If I have a function $f: V\times V\to \mathbb{R}$ where $V$ is an inner product space over $\mathbb{R}$ and for all unitary matrices $U \in \mathcal{L}(V)$ I have

$$f(v,w) = f(Uv,Uw)$$

can I conclude that $f$ is a function of the inner products $v\cdot w, v\cdot v, w\cdot w$ alone? I am motivated to ask this because I do not know of any other ways to combine two vectors into a real number which is invariant under $v\to U v$ (i.e. orthonormal basis independent). But I am failing to find a way to prove it. How about if the target space is not necessarily $\mathbb{R}$?

Answer 1

Yes. This is obvious if $V=0$. Suppose $V\ne0$. Pick a fixed unit vector $u\in V$. We consider three cases:

1. $v=0$. Let $U$ be a unitary transform such that $w=\|w\|Uu$. Then $f(0,w)=f(U(0),U(\|w\|u))=f(0,\|w\|u)$. Hence it is a function in $\|w\|$.
2. $v\ne0$ and $w$ is a scalar multiple of $v$. Let $U$ be any unitary transform such that $Uu=\frac{v}{\|v\|}$. Then $$ f(v,w) =f\left(U(\|v\|u),\ U\left(\frac{\langle w,v\rangle}{\|v\|}u\right)\right) =f\left(\|v\|u,\ \frac{\langle w,v\rangle}{\|v\|}u\right) $$ is a function of $\|v\|$ and $\langle w,v\rangle$.
3. If $v$ and $w$ are linearly independent, $V$ is at least two-dimensional.
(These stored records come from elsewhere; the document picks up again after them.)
PtPd5Si3 (Amm2); DFT (r2SCAN); formation energy from the elements: -0.71 eV atom⁻¹
rhombohedral ordered Na0.5Li0.5NbO3 (R3); rSCAN (remark: doubtful: it includes the strain energy of another functional's geometry); formation energy from the elements: -2.78 eV atom⁻¹
orthorhombic TiSn2O6 (C222); DFT (PBEsol); formation energy from the elements: -1.89 eV atom⁻¹
monoclinic LiCuAl10O16 (P2/m); DFT (r2SCAN); formation energy from the elements: -3.05 eV atom⁻¹
monoclinic ordered Cs0.5Rb0.5GaS2 (C2); SevenNet-0+D3(BJ) (machine-learned potential); formation energy from the elements: -1.15 eV atom⁻¹
orthorhombic GeSc2Te3S (Imm2); DFT (PBE) (remark: doubtful: it includes the strain energy of another functional's geometry); formation energy from the elements: -0.85 eV atom⁻¹
tetragonal MgZn2SiO5 (P4/nmm); DFT (PBE); formation energy from the elements: -2.11 eV atom⁻¹
orthorhombic HfTa3Se3O5 (Pmm2); DFT (LDA) (remark: doubtful: it includes the strain energy of another functional's geometry); formation energy from the elements: -2.26 eV atom⁻¹
triclinic ordered Ta1.5Nb0.5O5 (P1); DFT (PBEsol); formation energy from the elements: -2.84 eV atom⁻¹
orthorhombic Ge2NI (Pmn21); rev-vdW-DF2; formation energy from the elements: 0.09 eV atom⁻¹
orthorhombic Sc2AlAs3 (Immm); DFT (PBEsol) (remark: doubtful: it includes the strain energy of another functional's geometry); formation energy from the elements: -0.92 eV atom⁻¹
rhombohedral ordered Sn0.5Ge0.5BiSbS4 (R3m); rVV10; formation energy from the elements: -0.45 eV atom⁻¹
rhombohedral SnSb2Te4 (R-3m), 2D sheet, layer number N = 1; MACE-MPA-0 (machine-learned potential) (remark: doubtful: it includes the strain energy of another functional's geometry); formation energy from the elements: -0.19 eV atom⁻¹
tetragonal CsKNO8I (I-4m2); DFT (PBEsol) (remark: doubtful: it includes the strain energy of another functional's geometry); formation energy from the elements: -0.52 eV atom⁻¹
monoclinic FePdSi2 (P21); RPBE (remark: doubtful: it includes the strain energy of another functional's geometry); formation energy from the elements: -0.34 eV atom⁻¹
rhombohedral ZrVWC2 (R3m); DFT (PBEsol); formation energy from the elements: -0.43 eV atom⁻¹
PbSn (Pmma); DFT (PBEsol); formation energy from the elements: 0.18 eV atom⁻¹
Nb2WCN2 (Amm2); DFT (PBEsol); formation energy from the elements: -0.77 eV atom⁻¹
Sb4SeSTe4 (Pm); DFT (PBE); formation energy from the elements: -0.15 eV atom⁻¹
orthorhombic Ni3Sn2; MACE-MPA-0 (machine-learned potential); formation energy from the elements: -0.26 eV atom⁻¹; vs expt.: Ni3Sn2 (NiAs type, P63/mmc): formation enthalpy -157 kJ/mol (298 K)
monoclinic NbWSn2S8 (Cm), 2D sheet, layer number N = 1; PET-OMAD-S (machine-learned potential) (remark: doubtful: it includes the strain energy of another functional's geometry); formation energy from the elements: -0.43 eV atom⁻¹
cubic Cu4SnN4 (P-43m); rSCAN (remark: doubtful: it includes the strain energy of another functional's geometry); formation energy from the elements: 0.74 eV atom⁻¹
tetragonal ordered Cd0.2Zn0.8Se (I-4m2); DFT (PBE); formation energy from the elements: -0.68 eV atom⁻¹
orthorhombic InGaAlAs3 (Imm2); PET-OMAD-S (machine-learned potential); formation energy from the elements: -0.30 eV atom⁻¹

Simulation summary

anti-Ruddlesden–Popper Ca₄As₂O in I4/mmm, tetragonal, +2% axial strain in the [001] direction by DFT-PBE → hole effective mass mh* harmonically averaged over directions 0.317 m₀
AgNO3 in R3c by DFT-PBEsol → compression modulus 29 GPa; vs measured: AgNO3 (Pbca): bulk modulus = 28.8 GPa
InGaPSb in R3m, rhombohedral by DFT-PBE → near-Fermi-level density of states (DOS, window half-width ≈ 0.2 eV) 0.157 states/eV per atom, Fermi-surface average of vF 3.610 10⁵ m/s
BaZrNi₈Sn₂ in Cmmm, orthorhombic by MACE-MPA-0 (machine-learned potential) (remark: without LO-TO splitting) → highest optical phonon frequency at Γ 286 1/cm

First-principles data

## Sr2FeTaO6 (space group P4/mmm), +2% biaxial strain in the (001) plane
PBEsol results
theoretical bandgap energy: 0.0 eV
measured: Sr2FeTaO6 (alloy, Pnma): band gap 2.08 eV (nanostructure, diffuse reflectance)

## Mn3Al5 (space group No. 65), +1.5% equibiaxial strain in (001)
MS-PBEl results
net magnetization: 0.0 μB per atom

## ZnAl4As4S (space group No. 160), (0001) in-plane biaxial strain of -3.6%, no out-of-plane cell relaxation
HSE06 results
mean nearest-neighbour distance: 2.357 angstrom
shortest Zn nearest-neighbour distance: 2.379 angstrom
longest Zn bond length in the first coordination shell: 2.383 angstrom

## Pt2Si (space group I4/mmm), +3.6% biaxial strain in the (100) plane
WC results
mean atomic volume: 16 Å³ per atom
measured: unstrained Pt2Si (I4/mmm): volume 15.49 Å³/atom (diffraction)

Simulation summary

TiNb2Sb in P42/mmc
functional: MS0
D(E) averaged from about 0.4 eV below to about 0.4 eV above EF: 1.018 states/eV per atom

PtPd8 in I4/mmm, neutral O interstitial, 27-atom cell
functional: rev-vdW-DF2
D(E) averaged from about 0.4 eV below to about 0.4 eV above EF: 1.541 states/eV per atom

Cs2CaSe2 in C2/c, As substituting for Se, 1 in 12
functional: HSE06
calculated width of the largest electronic gap close to EF: 1.396 eV
calculated highest occupied to lowest unoccupied eigenvalue gap: 1.396 eV
total magnetic moment per cell: 1 μ_B

PdAuIn2 in Fm-3m, cubic, (110) face, 7.0 Å film
functional: r²SCAN+rVV10
calculated band gap: 0.00 eV

Heusler TiCo2Sn, (110) face, 8.5 Å film
functional: PBEsol
remark: doubtful
spin polarization near the Fermi level: 4.98 %

W3Ru in Pm-3n, cubic, vanadium substituting for tungsten, 1 in 24
functional: HSE03
D(E) averaged from about 0.4 eV below to about 0.4 eV above EF: 0.804 states/eV per atom

trigonal BaSi2, neutral carbon at an interstitial site (C(i)), 27-atom cell
functional: AM05
D(E) averaged from about 0.4 eV below to about 0.4 eV above EF: 0.378 states/eV per atom

MgCd4SeTe4 in Cm
functional: HSE06
calculated smallest direct gap: 1.704 eV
Compound  Space group  Case  Theory  Remark  Surface energy γ [J/m^2]
BaPt2Cu  R-3m  (10-14) surface  r2SCAN  -  0.9
CuScSi2As4  I-4, no. 82  (103) surface  r2SCAN  may be polar  0.8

At the r²SCAN level, NaTh₂N₃ (space group P6₃/mmc) shows a shear elastic modulus of 23 GPa and an elastic modulus (E) of 64 GPa. According to r²SCAN, YScO3 (space group Pnma) has a shear elastic modulus of 89 GPa and an elastic modulus (E) of 230 GPa. At the r²SCAN level, Hf₂SnO₅ (space group P2₁/c) shows a shear elastic modulus of 57 GPa and an elastic modulus (E) of 139 GPa. At the r²SCAN+rVV10 level, dhcp Au shows a shear elastic modulus of 21 GPa and an elastic modulus (E) of 62 GPa. In experiments on Au (cubic), the shear modulus is 27.6 GPa (298 K, isotropic average). In experiments on Au (fcc, Fm-3m), the Young's modulus is 78 GPa. At the r²SCAN level, LiAl5O2N4 (space group P2/m) shows a shear elastic modulus of 96 GPa and an elastic modulus (E) of 240 GPa. According to r²SCAN, Bi3AsO6 (space group P-1) has a shear elastic modulus of 16 GPa and an elastic modulus (E) of 40 GPa. According to r²SCAN+rVV10, YScSb (space group P4/nmm) has a shear elastic modulus of 48 GPa and an elastic modulus (E) of 119 GPa. At the r²SCAN level, Tl₂WO₆ (space group P2₁/c) shows a shear elastic modulus of 39 GPa and an elastic modulus (E) of 105 GPa. At the r²SCAN level, Sc₆Rh₈Pb₃ (space group P3m1) shows a shear elastic modulus of 63 GPa and an elastic modulus (E) of 164 GPa. At the LDA level, Sc3Hf2TiC4 (space group P-3m1) shows a shear elastic modulus of 95 GPa and an elastic modulus (E) of 231 GPa. According to PBEsol, Sr2ThSi4O12 (space group P4/nbm) has a shear elastic modulus of 59 GPa and an elastic modulus (E) of 152 GPa. According to r²SCAN+rVV10, LiSr₂BiTe (space group P6₃/mmc) has a shear elastic modulus of 26 GPa and an elastic modulus (E) of 61 GPa. At the r²SCAN level, Ba3MgAs2F2 (space group P-1) shows a shear elastic modulus of 17 GPa and an elastic modulus (E) of 45 GPa. At the r²SCAN level, YRhO3 (space group Pnma) shows a shear elastic modulus of 78 GPa and an elastic modulus (E) of 207 GPa. At the r²SCAN+rVV10 level, BeSi₄Te (space group P3m1) shows a shear elastic modulus of 57 GPa and an elastic modulus (E) of 139 GPa. According to r²SCAN+D4, U₃V₂O₁₁(SeO₄)₃ (space group C2) has a shear elastic modulus of 16 GPa and an elastic modulus (E) of 39 GPa. At the r²SCAN level, K2InCr2HfSe8 (space group C2/m) shows a shear elastic modulus of 15 GPa and an elastic modulus (E) of 38 GPa. At the r²SCAN level, GdIr₃Sn₂ (space group P6mm) shows a shear elastic modulus of 78 GPa and an elastic modulus (E) of 199 GPa. According to r²SCAN+rVV10, Ga₃SnTe₄ (space group C2/m) has a shear elastic modulus of 11 GPa and an elastic modulus (E) of 28 GPa. According to r²SCAN, NaIr5Zn2Al2As (space group P4/nmm) has a shear elastic modulus of 62 GPa and an elastic modulus (E) of 158 GPa. According to r²SCAN, Pd4B (space group C2/c) has a shear elastic modulus of 38 GPa and an elastic modulus (E) of 106 GPa. According to PBEsol, ordered NbPtIn₀.₇₅Ga₀.₂₅ (space group P-43m) has a shear elastic modulus of 68 GPa and an elastic modulus (E) of 179 GPa. According to r²SCAN, IrBe (space group Pm-3m) has a shear elastic modulus of 143 GPa and an elastic modulus (E) of 366 GPa. At the r²SCAN level, YBiSc2(BO3)4 (space group P-1) shows a shear elastic modulus of 67 GPa and an elastic modulus (E) of 175 GPa.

Therefore, there exists a unit vector $u^\perp$ that is normal to $u$. Let $a=\frac{\langle w,v\rangle}{\|v\|}, b=\sqrt{\|w\|^2-\frac{|\langle w,v\rangle|^2}{\|v\|^2}}$. Then $w=a\frac{v}{\|v\|}+bv^\perp$ for some unit vector $v^\perp$ normal to $v$. Let $U$ be any unitary transform that maps $u$ to $\frac{v}{\|v\|}$ and $u^\perp$ to $v^\perp$. Then $$ f(v,w) =f\left(U(\|v\|u),\ U\left(au+bu^\perp\right)\right) =f\left(\|v\|u,\ au+bu^\perp\right) $$ is a function of $\|v\|,a$ and $b$. In turn, it is a function of $\|v\|,\|w\|$ and $\langle w,v\rangle$.